This amazing skill has its drawbacks

As a result of our brains’ categorization strategy, we also categorize people, especially if we don’t know them as well as our closest ones.

Imagine I am sitting at the table next to yours while you are having your favorite coffee and working on your computer or reading your novel at your neighborhood coffee shop. I stand up, very calmly grab your bag, and start walking away. Your reaction might be quite different depending on my outfit. It could be much more vocal and harsh if I have a dirty T-Shirt and a pair of torn jeans on. However, if I have some navy colored, 3-piece suit and well-pressed white button up shirt on, you might even say something like “Excuse me, you might have picked up my bag by mistake”. (There is an experiment done by social psychologists which reported similar results)

Similarly, I would not be surprised to hear that my co-worker’s spouse is very skilled and knowledgeable in English grammar and literature because he is an English teacher. However, I would not expect it from my co-worker herself because she is an outstanding chemical engineer.  

This is defined as unconscious bias or stereotyping, as a result of our subconscious brain’s categorization strategy. The outfit I have at the coffee shop impacts your response to my action, because it puts me into a different category in your mind depending on my outfit. My co-worker’s and her spouse’s backgrounds make me put them into different categories, which might mislead me sometimes.

Just like we categorize things, it is very natural that we categorize people.  

The key question here for me is; how do we truly treat people as individuals so that they feel unique, just like as they would want, while we know that our brains categorize people

We can overcome unconscious bias 

Leonard Mlodinow, in his enlightening book “Subliminal”, suggests that “if we are aware of our bias and motivated to overcome it, we can.” That doesn’t mean that we need to fight our brain’s categorization strategy. We just need to employ our conscious mind more when we are working or dealing with individuals. 

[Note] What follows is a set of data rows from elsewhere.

Relaxed structures: BaTl on amorphous HfO2

The learned potential PET-MAD made the oxide and the electrode by melting and quenching. DFT then relaxed the atoms toward forces of 0.1 eV/Å.

A periodic stack of oxide and electrode (Ba13Hf42O84Tl13), relaxed in r2SCAN:
152
Lattice="10.5 0 0 0 10.5 0 0 0 24.982" pbc="T T T"
O 8.904 2.742 0.187
Hf 4.002 5.437 0.242
Hf 5.401 10.277 0.334
O 1.313 1.842 0.775
O 7.001 8.827 0.858
Hf 6.971 6.702 1.033
O 0.356 7.482 1.203
O 9.11 0.474 1.644
O 3.498 3.935 1.62
O 0.64 4.277 1.587
O 5.561 5.42 1.629
O 4.527 9.107 1.724
O 3.13 6.513 1.8
Hf 10.414 9.341 2.034
O 6.126 0.711 2.055
O 8.678 6.101 2.246
Hf 2.019 2.879 2.389
O 1.826 9.788 2.432
Hf 0.137 5.931 2.568
Hf 3.187 8.281 2.921
Hf 6.861 9.317 2.906
O 6.563 7.324 2.983
O 8.837 8.553 3.042
Hf 4.271 5.088 3.267
O 3.164 1.489 3.444
Hf 9.088 1.569 3.417
O 5.523 3.411 3.588
Hf 5.168 1.428 3.662
O 0.498 2.357 3.715
O 1.156 7.373 3.67
O 10.314 10.365 3.908
O 2.442 4.29 3.956
O 7.74 0.328 4.192
O 8.168 3.189 4.153
Hf 8.204 6.855 4.226
O 5.196 9.888 4.177
O 4.067 6.923 4.264
O 9.854 5.401 4.419
Hf 1.665 0.425 4.579
O 2.61 9.178 4.834
O 7.31 8.619 5.135
O 6.907 5.788 5.331
O 4.506 4.686 5.383
Hf 9.763 3.597 5.535
Hf 6.483 3.793 5.47
O 5.779 1.615 5.602
Hf 1.121 7.925 5.603
O 9.576 1.546 5.71
O 9.568 7.79 5.72
Hf 9.061 9.917 5.655
Hf 2.744 3.536 5.898
Hf 6.025 9.875 6.027
O 2.43 1.59 6.059
Hf 4.309 6.622 6.294
O 0.624 9.822 6.28
O 0.973 4.012 6.577
O 2.38 6.865 6.702
O 8.28 3.959 6.753
O 5.199 8.302 6.92
O 7.703 10.305 7.099
Ba 7.74 6.593 7.846
Tl 4.779 4.223 8.258
Ba 1.672 0.579 8.378
Ba 7.735 2.138 8.526
Ba 1.621 5.332 8.904
Tl 0.013 8.042 10.1
Tl 4.237 2.863 10.933
Tl 8.514 5.061 11.034
Ba 6.008 9.917 11.102
Tl 9.384 0.012 11.275
Tl 2.525 9.772 11.596
Ba 0.73 2.682 12.316
Tl 7.435 2.514 12.441
Ba 4.439 6.29 12.444
Tl 8.075 7.53 12.639
Tl 0.674 6.248 12.769
Tl 7.743 10.327 14.064
Ba 4.376 1.433 14.181
Tl 8.703 4.854 14.365
Ba 0.553 9.372 14.35
Tl 5.474 4.739 15.492
Ba 1.881 4.812 15.933
Tl 1.773 1.306 16.52
Ba 7.959 7.726 16.506
Ba 8.52 2.139 16.564
Ba 4.061 8.273 17.137
O 6.041 1.448 17.922
Hf 4.461 2.657 18.106
O 8.657 10.32 18.159
O 6.271 8.763 18.402
O 0.307 4.75 18.52
O 3.141 4.302 18.662
O 7.907 6.439 18.783
Hf 1.414 3.124 18.992
O 4.957 6.647 18.964
Hf 6.86 0.046 19.068
Hf 10.447 10.33 19.052
O 3.184 1.788 19.441
O 10.356 1.84 19.411
O 5.579 3.788 19.625
O 1.918 9.708 19.571
C 15.556 -15.431 0.294
C 20.89 -15.441 0.25
Si 19.113 -14.809 0.263
C 19.142 -12.913 0.294
C 24.503 -12.925 0.312
Si 15.584 -12.29 0.331
Si 20.925 -12.289 0.292
C 15.593 -10.403 0.329
C 20.932 -10.398 0.301
Si 17.368 -9.773 0.304
Si 22.714 -9.76 0.319
C 17.361 -7.879 0.284
C 22.704 -7.861 0.31
Si 15.581 -7.263 0.3
Si 20.918 -7.243 0.28
C 15.56 -5.376 0.273
C 26.276 -5.292 0.342
Si 13.781 -4.758 0.313
Si 24.472 -4.689 0.268
C 13.74 -2.863 0.277
Si 10.249 -2.32 0.338
C 13.808 -12.901 0.374
C 10.257 -10.396 0.433
C 26.288 -10.4 0.377
Si 12.036 -9.781 0.381
Si 28.07 -9.755 0.442
C 12.032 -7.895 0.36
Si 10.252 -7.291 0.42
Si 26.283 -7.196 0.379
C 10.248 -5.416 0.423
C 28.064 -7.846 0.463
Si 8.478 -4.788 0.497
Si 29.865 -4.607 0.489
C 8.486 -2.908 0.535
C 29.907 -2.67 0.529
C 31.648 -5.315 0.58
Si 4.997 -2.222 0.649
Si 8.668 0.248 0.591
C 3.221 -2.845 0.664
Si 31.729 -2.134 0.665
C 5.076 -0.328 0.748
C 31.887 -0.262 0.849
Si 3.326 0.313 0.776
Si 35.422 0.323 0.84
Si 30.096 0.447 0.834
C 3.428 2.203 0.873
Si 7.051 2.789 0.937
C 8.849 2.115 0.988
Si 33.737 2.844 0.969
C 7.092 4.687 0.994
Si 5.304 5.341 0.963
Si 7.112 7.867 1.036
C 30.234 2.326 1.083
Si 10.699 5.301 1.12
Si 32.017 5.372 1.083
C 10.69 7.215 1.119
Si 28.488 2.952 1.155
C 28.489 4.822 1.177
Si 26.715 5.405 1.25
C 26.708 7.291 1.239
Si 12.472 7.861 1.202
Si 28.489 7.894 1.181
C 12.462 9.76 1.21
Si 24.928 10.392 1.231
C 24.928 12.276 1.225
Si 12.457 12.954 1.236
C 24.997 2.245 1.333
C 12.498 4.686 1.257
C 23.184 4.748 1.33
Si 16.079 5.352 1.328
Si 21.41 5.368 1.347
C 16.052 7.248 1.282
C 21.385 7.262 1.312
Si 17.829 7.878 1.304
Si 23.158 7.888 1.288
C 17.817 9.767 1.291
C 23.15 9.772 1.268
Si 14.243 10.403 1.257
Si 19.596 10.399 1.292
C 14.243 12.305 1.275
C 19.602 12.293 1.299
Si 17.824 12.919 1.305
Si 23.158 12.905 1.271
C 17.85 14.807 1.335
C 23.174 14.79 1.3
Si 16.074 15.447 1.331
Si 21.408 15.43 1.335
Si 25.088 0.344 1.448
C 14.34 2.191 1.423
C 19.706 2.215 1.433
Si 12.525 2.788 1.354
Si 17.921 2.836 1.43
Si 23.233 2.855 1.38
C 17.866 4.726 1.36
C 16.132 17.339 1.394
Si 17.917 17.967 1.414
C 23.333 -0.296 1.543
Si 19.809 0.318 1.539
C 18.01 19.862 1.496
C 18.057 -0.321 1.577
Si 14.453 0.299 1.602
C 19.935 -17.957 1.722
Si 18.166 -17.329 1.743
C 16.39 -2.846 1.733
C 21.722 -2.823 1.694
Si 18.149 -2.21 1.686
Si 23.5 -2.178 1.684
C 12.662 -0.352 1.695
C 18.219 -15.437 1.798
Si 16.445 -14.806 1.833
Si 21.793 -14.814 1.798
C 21.82 -12.915 1.828
Si 18.251 -12.29 1.838
Si 23.607 -12.29 1.848
C 18.26 -10.401 1.841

Our unconscious bias might tell us scientists are bunch of technical nerds who cannot understand abstract concepts that marketers are talking about or it might say that marketers are some daydreamers who need to be grounded by scientists to the real world all the time. I am an engineer and I love thinking in abstract terms and I worked with quite a lot of marketers who thought primarily in factual and concrete terms. 

Spending some effort to learn more about individuals will help overcome unconscious bias. Gathering more information and qualities about them will make it easier for us to treat them as individuals rather than a member of the category we put them in our minds. 

The moral of the story here is to recognize the fact that our brains do categorize, and it is essential; but also, to recognize that every individual wants to feel unique. When we appreciate these two and keep reminding them to ourselves, we are one step closer to figuring out our own way to overcome unconscious bias and treat people more like individuals.